| Action item |
The required output is the line with "the lattice of" through the final line of the entries, each one exactly as it stands.
---------------
{"compound": "Sc4In3N7", "space_group": "No. 160", "system": "-1.5% uniaxial strain along [0001]", "method": "r2SCAN", "energy relative to the unstrained cell [meV/atom]": 3.010, "uniaxial stress, positive in tension [GPa]": -5.381}
{"compound": "tetragonal Cu2HgI4", "system": "+3% uniaxial strain along [001]", "method": "LDA", "remark": "without LO-TO splitting", "highest zone-center phonon frequency [cm-1]": 164}
{"compound": "BaPdInSn2", "space_group": "No. 107", "method": "PBEsol", "bulk modulus [GPa]": 62}
{"compound": "ZrPd2P2", "space_group": "No. 164", "method": "r2SCAN", "density of states within about 0.2 eV of the Fermi level [states/eV per atom]": 0.616, "Drude plasma energy (mean over directions) [eV]": 5.769, "Drude plasma energy (in the basal plane) [eV]": 5.545, "Drude plasma energy (along c) [eV]": 6.192, "resistivity times mean free path, ρλ (mean over directions) [10⁻¹⁶ Ω m²]": 9.040, "resistivity times mean free path, ρλ (in the basal plane) [10⁻¹⁶ Ω m²]": 9.702}
{"compound": "Ta5Mo", "space_group": "No. 65", "method": "EAM (force field)", "volume [Å³/atom]": 18}
{"compound": "VRu2", "space_group": "No. 71", "system": "+1.6% biaxial strain in the (100) plane", "method": "OFR2", "volume [Å³/atom]": 14}
{"compound": "Mg3RhGa2", "space_group": "No. 71", "method": "PBEsol", "density of states within about 0.2 eV of the Fermi level [states/eV per atom]": 0.465}
{"compound": "CaGa2SiN4", "space_group": "No. 121", "method": "SevenNet-0 (machine-learned potential)", "formation energy [eV/atom]": -0.8}
{"compound": "MoNi2", "space_group": "No. 15", "method": "PBEsol", "remark": "without LO-TO splitting", "highest zone-center phonon frequency [cm-1]": 275}
{"compound": "GaBiS4", "space_group": "No. 65", "method": "r2SCAN", "remark": "without LO-TO splitting", "highest zone-center phonon frequency [cm-1]": 306}
{"compound": "Nb7Au", "space_group": "No. 123", "method": "SG4", "remark": "without LO-TO splitting", "highest zone-center phonon frequency [cm-1]": 247}
{"compound": "PtAuNi2Si2", "space_group": "No. 156", "method": "PBEsol", "phonon-limited resistivity at 300 K [μΩ cm]": 15}
{"compound": "In2Ga3P3O3", "space_group": "No. 25", "method": "SCAN+rVV10", "mean electron effective mass [m_e]": 0.18}
{"compound": "Ruddlesden-Popper Ba2ZrO4", "system": "-4.5% biaxial strain in the (001) plane", "method": "RS-DDH+SOC", "theoretical band gap [eV]": 5.4}
{"compound": "1T-VS2", "system": "+3.38% shear strain between [11-20] and [0001]", "method": "HSE06+D3(BJ)", "remark": "without LO-TO splitting", "highest zone-center phonon frequency [cm-1]": 443, "experiment": "unstrained VS2 (P-3m1): highest zone-centre phonon = 390 cm⁻¹ (powder, 5 K, far-infrared absorption in a CsI pellet)"}
{"compound": "YCu2Ag2Zn2", "space_group": "No. 44", "method": "r2SCAN", "volume [Å³/atom]": 16}
{"compound": "B3AlP2Sb2", "space_group": "No. 156", "method": "MS-PBEl", "density of states within about 0.2 eV of the Fermi level [states/eV per atom]": 0.183}
{"compound": "In3AlPSb3", "space_group": "No. 38", "method": "r2SCAN", "remark": "doubtful: the gap is so narrow that the bands may be crossed or inverted", "theoretical smallest direct gap [eV]": 0.142}
{"compound": "CN", "space_group": "Pnnm", "method": "PBEsol", "formation energy [eV/atom]": 0.2}
{"compound": "Ga3N2As", "space_group": "No. 156", "method": "HSE06", "volume [Å³/atom]": 15}
{"compound": "CsNaHgF6", "space_group": "P312", "method": "SevenNet-0 (machine-learned potential)", "formation energy [eV/atom]": -1.8}
{"compound": "Zn2SiO4", "space_group": "No. 121", "method": "HSE06", "theoretical band gap [eV]": 4.6, "experiment": "Zn2SiO4 (willemite, R-3): band gap = 5.4 eV"}
{"compound": "CaAu2In", "space_group": "P4/mmm", "method": "GAM", "remark": "without LO-TO splitting", "highest zone-center phonon frequency [cm-1]": 187}
{"compound": "NbCo3Si4", "space_group": "No. 146", "method": "PBEsol", "remark": "without LO-TO splitting", "highest zone-center phonon frequency [cm-1]": 441}
{"compound": "CsRbLi4AsP", "space_group": "No. 25", "method": "PBEsol+D3(BJ)", "formation energy [eV/atom]": -0.6}
{"compound": "Ag4SnSb", "space_group": "P4/mmm", "system": "+0.5% biaxial strain in the (110) plane", "method": "r²SCAN+SOC", "volume [Å³/atom]": 20}
{"compound": "La3Hg2", "space_group": "No. 139", "method": "AM05", "density of states within about 0.2 eV of the Fermi level [states/eV per atom]": 1.219}
{"compound": "La2NiZn", "space_group": "No. 38", "method": "PBEsol", "volume [Å³/atom]": 24}
{"compound": "Ta2V3Ge", "space_group": "R-3m", "method": "r2SCAN", "volume [Å³/atom]": 15}
{"compound": "CoPtSi", "space_group": "No. 216", "system": "on the lattice of IrPtSi", "method": "PBEsol", "lowest optical phonon at the zone centre (negative if imaginary) [cm⁻¹]": 188.2}
{"compound": "Al3GaPAsSb2", "space_group": "Amm2", "method": "PBEsol", "remark": "doubtful: the gap is so narrow that the bands may be inverted", "hole mass (harmonic mean over directions) [m_e]": 0.152}
{"compound": "Cs2TiSe3", "space_group": "No. 63", "method": "r2SCAN", "remark": "without LO-TO splitting", "highest zone-center phonon frequency [cm-1]": 354}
---------------
| Output for this exercise |
{"compound": "CoPtSi", "space_group": "No. 216", "system": "on the lattice of IrPtSi", "method": "PBEsol", "lowest optical phonon at the zone centre (negative if imaginary) [cm⁻¹]": 188.2}
{"compound": "Al3GaPAsSb2", "space_group": "Amm2", "method": "PBEsol", "remark": "doubtful: the gap is so narrow that the bands may be inverted", "hole mass (harmonic mean over directions) [m_e]": 0.152}
{"compound": "Cs2TiSe3", "space_group": "No. 63", "method": "r2SCAN", "remark": "without LO-TO splitting", "highest zone-center phonon frequency [cm-1]": 354}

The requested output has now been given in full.